There should be nothing controversial about the Second Amendment. After all, it was the second thing that the Founding Fathers believed needed protecting, just behind the freedom of speech.
Still, the liberal fringes of our nation want to see the right to bear arms abolished, or at least restricted in ways that insult the intentions of our nation’s creators. “Shall not be infringed” are the four words that protect the Second Amendment above all, and they were written by men who had just fought off the most powerful army of their time with little more than cunning and hunting rifles.
To speak as though the Second Amendment needs revision is to reveal your true ignorance of its merits and necessity.
Those who stand up for the right to bear arms, especially the youth who understand its power, should be applauded for having the strength to speak out on the subject.
Parkland school shooting survivor Kyle Kashuv is just such a young man, but it looks as though his educational wings have now been clipped.
Kyle Kashuv, the conservative Parkland shooting survivor and pro-Second Amendment activist, says Harvard rescinded his admission after the recent resurfacing of years old remarks he called “offensive,” “idiotic” and “inflammatory” but composed before the mass shooting — which he says made him a different person.

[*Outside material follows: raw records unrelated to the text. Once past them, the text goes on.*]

What is the band gap of CsBa₂Nb₃O₁₀? It is around 3.25 eV.

With a band gap of around 3.82 eV, SrLa₄Ti₄O₁₅ is a wide-gap material.

LiInO₂ is a wide-gap material whose band gap is 4.0 eV.

How wide is the band gap in Sr3.00N0.92O0.060Sb1.00? It's around 1.15 eV.

SbTaO₄ is a wide-gap material. Its band gap is around 3.7 eV.

Consider LaMnPO, which has a band gap of 1.0 eV.

Another example is Sr₂ScO₃F, with a band gap of 5.38 eV.

Bi₇O₅F₁₁ has a wider band gap (4.05 eV) than Ca₂CuO₃ (1.7 eV).

The band gap of Sr₂FeMoO₆ is 0 eV, as it is metallic.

As measured, Fe (δ, high-temperature phase) is found to have a density of 7.3 g/cm³.
As measured, Ca3Al2O6(H2O)6 (293 K) is found to have a density of 2.52 g/cm³.
As measured, NaPO3 (sodium polyphosphate (NaPO3)n) is found to have a density of 2.48 g/cm³.
Ho (293 K) was studied experimentally, and its density equals 8.797 g/cm³.
As measured, Zr (hcp, 293 K) is found to have a density of 6.53 g/cm³.
CuFeSe2 (Pm-3m, eskebornite, calculated from X-ray cell) was studied experimentally, and its density equals 5.44 g/cm³.
BaBr2 (listed as specific gravity) was studied experimentally, and its density equals 4.781 g/cm³.
As measured, KCu7TeO4(SO4)5Cl (P4/ncc, nabokoite, measured specific gravity, zoned natural crystals) is found to have a density of 4.18 g/cm³.
La2O3 was studied experimentally, and its density equals 6.51 g/cm³.
As measured, Ti (α (hexagonal)) is found to have a density of 4.5 g/cm³.
Mn2O3 was studied experimentally, and its density equals 4.9 g/cm³.
H2MoO4 was studied experimentally, and its density equals 3.112 g/cm³.
As measured, Ca2B6O11(H2O)5 (colemanite, from specific gravity) is found to have a density of 2.42 g/cm³.
As measured, Ba6Ge25 (X-ray density from lattice parameters) is found to have a density of 5.68 g/cm³.
As measured, N2 (solid, 8 K) is found to have a density of 1.032 g/cm³.
As measured, Eu2GeS4 (monoclinic, calculated from X-ray cell) is found to have a density of 4.89 g/cm³.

Reported measurements

compound & method & value [1e20 cm-3] \\
\hline
GeTe (R3m, polycrystal, 300 K): Hall hole concentration at 300 K with 4% of the Ge in GeTe replaced by Ag; up from 8e20 cm-3 in undoped GeTe & experiment & 17 \\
Values from experiment

In the laboratory, K2NiH8C2O10 (P21/c, 293 K) shows a unit cell of 10.17 Å³ per atom.

In the laboratory, ZnP2H12C4O14 (P-1, 300 K) shows a unit cell of 9.63 Å³ per atom.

composition & method & formation enthalpy [kJ/mol] \\
\hline
CuO (C2/c, tenorite, 298.15 K) & experiment & -155.4 \\
CuO (C2/c, tenorite, 298.15 K) & experiment & -156.1 \\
Laboratory data

Experiments find that BiSI (ferroelectric (phase II)) has a spontaneous polarisation of 7 μC/cm². Experiments find that Sn2P2S6 (phase II (monoclinic, ferroelectric), along [101], 293 K) has a spontaneous polarisation of 14 μC/cm². Experiments find that SrBi2Ta2O9 (ceramic, 298 K) has a spontaneous polarisation of 5.8 μC/cm². Experiment gives RbH2PO4 (along [001]) a spontaneous polarisation of 5.6 μC/cm². Experiments find that Ba0.75Bi8.32Ti7O27 (BiT-BBTi superlattice-structured layered perovskite, along a, 298 K) has a spontaneous polarisation of 52 μC/cm². Experiments find that LiNbO3 (R3c, lithium niobate type, maximum value) has a spontaneous polarisation of 71 μC/cm². Experiment gives NaNbO3 (saturation polarisation, at Curie temperature, 73 K) a spontaneous polarisation of 12 μC/cm². Experiments find that LuMnO3 (perovskite, approximate, E-type antiferromagnetic phase) has a spontaneous polarisation of 0.5 μC/cm².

compound	density (lab-measured) [kg/m³]
ZrSiO4 (I41/amd, zircon, 295 K)	4706
Al2O3 (R-3c, sapphire)	3975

The 18-year-old revealed the rescindment on Twitter Monday — along with screenshots of letters that appeared to be written on Harvard letterhead. He also detailed the steps he says he took to “right this wrong” with the Ivy League school, which he said he’d planned to attend in 2020 after taking a gap year.

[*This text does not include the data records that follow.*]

Values from experiment

Task: give the experimental result for Fe (99.95% pure).
Answer: density 7.9 g/cm³

Task: give the experimental result for (CaSO4)2(H2O) (hexagonal-R, soluble-anhydrite type, artificial).
Answer: density 2.7 g/cm³

Task: give the experimental result for Ag8SiS6 (cubic).
Answer: density 6.2 g/cm³

Task: give the experimental result for La3Ga5.5Ta0.5O14 (langasite type).
Answer: density 6.2 g/cm³

Task: give the experimental result for Li3Fe(MoO4)3 (Pnma, directly measured density).
Answer: density 4 g/cm³

Task: give the experimental result for Pb (vacuum-distilled, then compressed, 293 K).
Answer: density 11 g/cm³

Q: What density has been measured for Bi0.9Yb0.1FeO3 (ceramic, rhombohedral perovskite, X-ray density, nominal composition)?
A: 8.3 g/cm³.

Task: give the experimental result for Y3Si3O10(OH) (thalenite).
Answer: density 4.4 g/cm³

Q: What density has been measured for SiC (ceramic, α)?
A: 3.2 g/cm³.

Task: give the experimental result for C (less dense of two forms listed).
Answer: density 2.3 g/cm³

Task: give the experimental result for Se (printed as specific gravity).
Answer: density 4.8 g/cm³

Task: give the experimental result for ErCl3 (monoclinic, 298 K).
Answer: density 3.8 g/cm³

Q: What density has been measured for CaSiO3 (wollastonite, given as specific gravity)?
A: 2.9 g/cm³.

Task: give the experimental result for HfBe5.
Answer: density 6 g/cm³

Q: What density has been measured for Na3Li3Co2F12 (Ia-3d, powder, garnet, experimental density, not X-ray)?
A: 3.2 g/cm³.

Q: What density has been measured for Bi4S3Te (gruenlingite)?
A: 8.2 g/cm³.

Task: give the experimental result for Na7F(AsO4)2(H2O)19 (Fd-3c, directly measured density).
Answer: density 1.9 g/cm³

Task: give the experimental result for BeAlSiO4(OH) (euclase).
Answer: density 3 g/cm³

Task: give the experimental result for OsAs2 (omeiite, calculated from cell of natural mineral, about 14% Ru on Os site, 298 K).
Answer: density 11 g/cm³

Task: give the experimental result for SrSi (Cmcm, CrB type (CaSi isotype)).
Answer: density 3.5 g/cm³

Task: give the experimental result for TlF.
Answer: density 8.4 g/cm³

Q: What density has been measured for Cu2SiTe3 (X-ray density from lattice parameters)?
A: 5.7 g/cm³.

Q: What density has been measured for (CaSO4)2(H2O) (bassanite, from X-ray cell)?
A: 2.7 g/cm³.

Q: What density has been measured for Mg2Al4Si5O18 (beta cordierite)?
A: 2.6 g/cm³.

Task: give the experimental result for Na2SeO4 (Fddd, orthorhombic).
Answer: density 3.2 g/cm³

Task: give the experimental result for H6Pb10Al20(PO4)12(SO4)5(OH)40(H2O)11 (orpheite).
Answer: density 3.8 g/cm³

Q: What density has been measured for CdTe (approximate, rounded value)?
A: 5.8 g/cm³.

Task: give the experimental result for BaB6 (289 K).
Answer: density 4.4 g/cm³

Task: give the experimental result for ZrN (cubic).
Answer: density 7.1 g/cm³

Task: give the experimental result for Th(BH4)4.
Answer: density 2.6 g/cm³

Q: What density has been measured for Pb7Sb8S19 (heteromorphite, monoclinic, calculated from X-ray cell)?
A: 5.9 g/cm³.

Q: What density has been measured for NiS (millerite, given as specific gravity)?
A: 5.5 g/cm³.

Reported measurements

## SiO2 (film, Si 2p, oxide layer grown on SiBN fibre at 1300 C in air, for Si)
Measured results
core-level binding energy: 104 eV

## TiO2 (P42/mnm, film, rutile, Ti 2p1/2, Ti4+, C 1s at 284.6 eV, for Ti)
Measured results
core-level binding energy: 464.6 eV

## Fe2O3 (maghemite, Fe 2p1/2, nanocrystalline porous pellet, for Fe)
Measured results
core-level binding energy: 724.3 eV

## Te (3p3/2, for Te)
Measured results
core-level binding energy: 818.5 eV

## FeS2O3 (S 2p, lower of two peaks, C 1s reference 285 eV, for S)
Measured results
core-level binding energy: 164.1 eV

## Ag (3p3/2, for Ag)
Measured results
core-level binding energy: 572.7 eV

## Co (2p3/2, for Co)
Measured results
core-level binding energy: 778 eV

## WS2 (2p1/2, for S)
Measured results
core-level binding energy: 164 eV

## Si (2p, bulk component, Si(001) substrate under about 1 nm BaF2, for Si)
Measured results
core-level binding energy: 99.01 eV

## Pr (5s, for Pr)
Measured results
core-level binding energy: 37.4 eV

## LiF (F 1s, for F)
Measured results
core-level binding energy: 685.9 eV

## K2HgI4 (powder, 2p3/2, relative to vacuum, charging-corrected with C 1s = 290.0 eV, for K)
Measured results
core-level binding energy: 298 eV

Harvard officials told Fox News they don’t publicly comment on the individual admission status of applications, but Kashuv posted what he said was the letter Harvard sent him, dated June 3.
Harvard’s turnaround came after it was reveled that Kashuv had made heinous slurs while attending high school.
“The Admissions Committee has discussed at length your account of the communications about which we asked, and we appreciated your candor and your expressions or regret for sending them,” the letter read. “As you know the Committee takes seriously the qualities of maturity and moral character. After careful consideration the Committee voted to rescind your admission to Harvard College.”
He said the comments were made “long before the shooting” at the school that left 17 people dead in February 2017, and said he and his friends at the time were “16-year-olds making idiotic comments, using callous and inflammatory language in an effort to be as extreme and shocking as possible.” The comments were reportedly made in a Google document shared among several friends.
Kashuv and Harvard had corresponded at length previous to this decision, with Kashuv intimating that he was shocked by the late decision.